• **Assignment**:
Copy out each line below exactly as written.

• **Data extract**:
════════════════
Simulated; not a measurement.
{"formula": "ZrTaAlC", "space_group": "P-3m1", "property": "electric field gradients and quadrupole couplings", "method": {"name": "r²SCAN", "program": "dft", "known_error": "In our tests on 74 crystals, 83 quadrupole couplings of various elements lay typically 10% from the measured ones, and within 25% four times in five, though small ones can be far off."}, "notes": ["The gradients are for atoms at rest. Vzz is the tensor's principal value of largest size. A coupling is the size of eQVzz/h, for the isotope's tabulated quadrupole moment Q (Stone, IAEA, INDC(NDS)-0833, 2021). A site's number counts its element's sites in the structure's order.", "Spin–orbit coupling is left out, which can move the gradients at and beside Ta. In our tests it moved some heavy elements' by next to nothing, and Bi's in Bi₂Se₃ by over half."], "caution": "Some of these results are doubtful; see the notes after them.", "structure": {"cell": {"a": 3.195, "c": 14.226}, "sites": [["Zr", "2d", "1/3", "2/3", 0.0917], ["Ta", "2d", "1/3", "2/3", 0.4154], ["Al", "2d", "1/3", "2/3", 0.7401], ["C", "1a", 0, 0, 0], ["C", "1b", 0, 0, 0.5]], "relaxed_in": "r²SCAN", "starting_structure": "a calculated one from the Open Quantum Materials Database"}, "values": {"sites": {"Zr": {"Vzz_1e21_V_per_m2": 5.66, "asymmetry": 0.0, "isotope": "91Zr", "quadrupole_coupling_size_MHz": 24.1, "highest_NQR_line_MHz": 7.22}, "Ta": {"Vzz_1e21_V_per_m2": 1.34, "asymmetry": 0.0, "isotope": "181Ta", "quadrupole_coupling_size_MHz": 102, "highest_NQR_line_MHz": 21.9}, "Al": {"Vzz_1e21_V_per_m2": -4.63, "asymmetry": 0.0, "Vzz_axis": "along c", "isotope": "27Al", "quadrupole_coupling_size_MHz": 16.4, "highest_NQR_line_MHz": 4.92}, "C1": {"Vzz_1e21_V_per_m2": 0.46, "asymmetry": 0.0}, "C2": {"Vzz_1e21_V_per_m2": 0.02}}}, "ground_state": {"method": "r²SCAN", "program": "dft", "energy_above_hull_meV_per_atom": 102, "magnetic_order": "none"}, "notes_on_the_results": {"notes": ["By Löwdin's projections, Al's p orbital along the axis of Vzz holds 1.02 electrons, and the two across it 0.66 each on average. These counts move charge from anions to cations, so they compare only between sites with like neighbours, and to about 0.03 electron. In our tests such counts followed large changes of a gradient, but not always those of about 10%.", "At Zr, Ta, C1 and C2, a coarser mesh of k-points may change the gradient by up to a quarter, or by 0.04 × 10²¹ V/m² where it is small.", "At C2 the asymmetry comes out as 0.00. Only Vzz is given as a value, and it shows only that the gradient is near zero, since in a metal so small a one may be mostly the k-mesh's noise."]}, "run_times": {"this_property": ["r²SCAN single point with electric field gradients, 2 runs (8 atoms): 16 s (3,528 k-points) and 16 s (1,800 k-points) on 16 vCPUs (Intel Xeon).", "r²SCAN single point (8 atoms, 882 k-points): 22 s on 4 vCPUs (Intel Xeon).", "Together these used 10 vCPU-minutes."]}}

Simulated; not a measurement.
{"formula": "LiNbO3", "space_group": "R-3", "property": "electronic permittivity and Born charges", "method": {"name": "HSE06 perturbation theory, with the ions held, on the structure from r²SCAN", "program": "dft", "known_error": "In our tests of HSE06 on 19 crystals without moments, the electronic permittivity was typically 2% from the measured one, and at worst 35% too low."}, "notes": ["The indices and the reflectance, at normal incidence, hold well below the gap and above the vibrations, and the polarisability is by Clausius and Mossotti's relation. A single permittivity is a mean over directions, and the single index and the reflectance follow from the mean electronic permittivity. The principal indices are listed lowest first, and the birefringence is their spread.", "Tensors have x along a and y in the plane of a and b, and a Born tensor is that of the atom at its site's listed position, with a row for each direction of the field.", "The structure's stability wasn't tested in HSE06.", "The remaining notes are on the crystal's structure and ground state.", "A real form can lie above another if it is made at high pressure or temperature. DFT can also misrank two forms, as r²SCAN puts rutile above anatase, and hcp Co above bcc.", "In a wide-gap oxide of Ti, V, Nb, Ta, Mo or W, the gap in r²SCAN is typically 0 to 15% below the measured edge of absorption, by our tests."], "values": {"electronic_permittivity": 3.95, "refractive_index": 1.99, "principal_refractive_indices": [1.746, 2.099, 2.099], "birefringence": 0.353, "reflectance_below_the_gap": 0.109, "electronic_polarisability_Å3_per_formula_unit": 6.6, "electronic_permittivity_tensor": [[4.41, 0, 0], [0, 4.41, 0], [0, 0, 3.05]], "born_charges_e": [{"site": "Li", "mean": 1.32, "tensor": [[1.24, 0.01, 0], [-0.01, 1.24, 0], [0, 0, 1.49]]}, {"site": "Nb", "mean": 5.5, "tensor": [[6.68, 0.13, 0], [-0.13, 6.68, 0], [0, 0, 3.14]]}, {"site": "O", "mean": -2.27, "tensor": [[-1.38, -0.39, -0.36], [-0.3, -3.89, -0.06], [-0.39, -0.1, -1.54]]}]}, "measured": ["Measured on LiNbO3 (R3c): electronic permittivity 4.5 (single crystal, at 1060 nm, square of refractive index at 1.06 um).", "Measured on LiNbO3 (R3c): refractive index 2.2 (at 1550 nm).", "Measured on LiNbO3 (R3c): refractive index 2.3 (at 515 nm).", "Measured on LiNbO3 (R3c): refractive index 2.29 (at 600 nm).", "Measured on LiNbO3 (R3c): size of the birefringence 0.09 (single crystal, at 589 nm).", "Measured on LiNbO3 (R3c): size of the birefringence 0.0919 (single crystal, at 600 nm)."], "structure": {"cell": {"a": 5.209, "c": 14.219}, "sites": [["Li", "6c", 0, 0, 0.1433], ["Nb", "6c", 0, 0, 0.3562], ["O", "18f", 0.029, 0.3173, 0.2556]], "relaxed_in": "r²SCAN", "starting_structure": "a measured one from the Crystallography Open Database"}, "ground_state": {"method": "r²SCAN", "program": "dft", "energy_above_hull_meV_per_atom": 31, "magnetic_order": "none"}, "notes_on_the_results": {"notes": ["The remaining notes are on the crystal's structure and ground state.", "The crystal lies 31 meV per atom above another structure of this formula, a measured one (COD 2101175) in space group R3c."]}, "run_times": {"this_property": ["HSE06 single point (10 atoms, 25 k-points): 12 s on 16 vCPUs (AMD EPYC).", "HSE06 DFPT permittivity and Born charges with their ground state (10 atoms, 25 k-points, 72-point k-mesh for the field's response in a reduced basis, 3×3×3 k-mesh for the exact exchange in that response): 6.2 min on 32 vCPUs (AMD EPYC).", "Together these used 3.3 vCPU-hours."]}}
════════════════
• **Response area**:
Simulated; not a measurement.
{"formula": "ZrTaAlC", "space_group": "P-3m1", "property": "electric field gradients and quadrupole couplings", "method": {"name": "r²SCAN", "program": "dft", "known_error": "In our tests on 74 crystals, 83 quadrupole couplings of various elements lay typically 10% from the measured ones, and within 25% four times in five, though small ones can be far off."}, "notes": ["The gradients are for atoms at rest. Vzz is the tensor's principal value of largest size. A coupling is the size of eQVzz/h, for the isotope's tabulated quadrupole moment Q (Stone, IAEA, INDC(NDS)-0833, 2021). A site's number counts its element's sites in the structure's order.", "Spin–orbit coupling is left out, which can move the gradients at and beside Ta. In our tests it moved some heavy elements' by next to nothing, and Bi's in Bi₂Se₃ by over half."], "caution": "Some of these results are doubtful; see the notes after them.", "structure": {"cell": {"a": 3.195, "c": 14.226}, "sites": [["Zr", "2d", "1/3", "2/3", 0.0917], ["Ta", "2d", "1/3", "2/3", 0.4154], ["Al", "2d", "1/3", "2/3", 0.7401], ["C", "1a", 0, 0, 0], ["C", "1b", 0, 0, 0.5]], "relaxed_in": "r²SCAN", "starting_structure": "a calculated one from the Open Quantum Materials Database"}, "values": {"sites": {"Zr": {"Vzz_1e21_V_per_m2": 5.66, "asymmetry": 0.0, "isotope": "91Zr", "quadrupole_coupling_size_MHz": 24.1, "highest_NQR_line_MHz": 7.22}, "Ta": {"Vzz_1e21_V_per_m2": 1.34, "asymmetry": 0.0, "isotope": "181Ta", "quadrupole_coupling_size_MHz": 102, "highest_NQR_line_MHz": 21.9}, "Al": {"Vzz_1e21_V_per_m2": -4.63, "asymmetry": 0.0, "Vzz_axis": "along c", "isotope": "27Al", "quadrupole_coupling_size_MHz": 16.4, "highest_NQR_line_MHz": 4.92}, "C1": {"Vzz_1e21_V_per_m2": 0.46, "asymmetry": 0.0}, "C2": {"Vzz_1e21_V_per_m2": 0.02}}}, "ground_state": {"method": "r²SCAN", "program": "dft", "energy_above_hull_meV_per_atom": 102, "magnetic_order": "none"}, "notes_on_the_results": {"notes": ["By Löwdin's projections, Al's p orbital along the axis of Vzz holds 1.02 electrons, and the two across it 0.66 each on average. These counts move charge from anions to cations, so they compare only between sites with like neighbours, and to about 0.03 electron. In our tests such counts followed large changes of a gradient, but not always those of about 10%.", "At Zr, Ta, C1 and C2, a coarser mesh of k-points may change the gradient by up to a quarter, or by 0.04 × 10²¹ V/m² where it is small.", "At C2 the asymmetry comes out as 0.00. Only Vzz is given as a value, and it shows only that the gradient is near zero, since in a metal so small a one may be mostly the k-mesh's noise."]}, "run_times": {"this_property": ["r²SCAN single point with electric field gradients, 2 runs (8 atoms): 16 s (3,528 k-points) and 16 s (1,800 k-points) on 16 vCPUs (Intel Xeon).", "r²SCAN single point (8 atoms, 882 k-points): 22 s on 4 vCPUs (Intel Xeon).", "Together these used 10 vCPU-minutes."]}}

Simulated; not a measurement.
{"formula": "LiNbO3", "space_group": "R-3", "property": "electronic permittivity and Born charges", "method": {"name": "HSE06 perturbation theory, with the ions held, on the structure from r²SCAN", "program": "dft", "known_error": "In our tests of HSE06 on 19 crystals without moments, the electronic permittivity was typically 2% from the measured one, and at worst 35% too low."}, "notes": ["The indices and the reflectance, at normal incidence, hold well below the gap and above the vibrations, and the polarisability is by Clausius and Mossotti's relation. A single permittivity is a mean over directions, and the single index and the reflectance follow from the mean electronic permittivity. The principal indices are listed lowest first, and the birefringence is their spread.", "Tensors have x along a and y in the plane of a and b, and a Born tensor is that of the atom at its site's listed position, with a row for each direction of the field.", "The structure's stability wasn't tested in HSE06.", "The remaining notes are on the crystal's structure and ground state.", "A real form can lie above another if it is made at high pressure or temperature. DFT can also misrank two forms, as r²SCAN puts rutile above anatase, and hcp Co above bcc.", "In a wide-gap oxide of Ti, V, Nb, Ta, Mo or W, the gap in r²SCAN is typically 0 to 15% below the measured edge of absorption, by our tests."], "values": {"electronic_permittivity": 3.95, "refractive_index": 1.99, "principal_refractive_indices": [1.746, 2.099, 2.099], "birefringence": 0.353, "reflectance_below_the_gap": 0.109, "electronic_polarisability_Å3_per_formula_unit": 6.6, "electronic_permittivity_tensor": [[4.41, 0, 0], [0, 4.41, 0], [0, 0, 3.05]], "born_charges_e": [{"site": "Li", "mean": 1.32, "tensor": [[1.24, 0.01, 0], [-0.01, 1.24, 0], [0, 0, 1.49]]}, {"site": "Nb", "mean": 5.5, "tensor": [[6.68, 0.13, 0], [-0.13, 6.68, 0], [0, 0, 3.14]]}, {"site": "O", "mean": -2.27, "tensor": [[-1.38, -0.39, -0.36], [-0.3, -3.89, -0.06], [-0.39, -0.1, -1.54]]}]}, "measured": ["Measured on LiNbO3 (R3c): electronic permittivity 4.5 (single crystal, at 1060 nm, square of refractive index at 1.06 um).", "Measured on LiNbO3 (R3c): refractive index 2.2 (at 1550 nm).", "Measured on LiNbO3 (R3c): refractive index 2.3 (at 515 nm).", "Measured on LiNbO3 (R3c): refractive index 2.29 (at 600 nm).", "Measured on LiNbO3 (R3c): size of the birefringence 0.09 (single crystal, at 589 nm).", "Measured on LiNbO3 (R3c): size of the birefringence 0.0919 (single crystal, at 600 nm)."], "structure": {"cell": {"a": 5.209, "c": 14.219}, "sites": [["Li", "6c", 0, 0, 0.1433], ["Nb", "6c", 0, 0, 0.3562], ["O", "18f", 0.029, 0.3173, 0.2556]], "relaxed_in": "r²SCAN", "starting_structure": "a measured one from the Crystallography Open Database"}, "ground_state": {"method": "r²SCAN", "program": "dft", "energy_above_hull_meV_per_atom": 31, "magnetic_order": "none"}, "notes_on_the_results": {"notes": ["The remaining notes are on the crystal's structure and ground state.", "The crystal lies 31 meV per atom above another structure of this formula, a measured one (COD 2101175) in space group R3c."]}, "run_times": {"this_property": ["HSE06 single point (10 atoms, 25 k-points): 12 s on 16 vCPUs (AMD EPYC).", "HSE06 DFPT permittivity and Born charges with their ground state (10 atoms, 25 k-points, 72-point k-mesh for the field's response in a reduced basis, 3×3×3 k-mesh for the exact exchange in that response): 6.2 min on 32 vCPUs (AMD EPYC).", "Together these used 3.3 vCPU-hours."]}}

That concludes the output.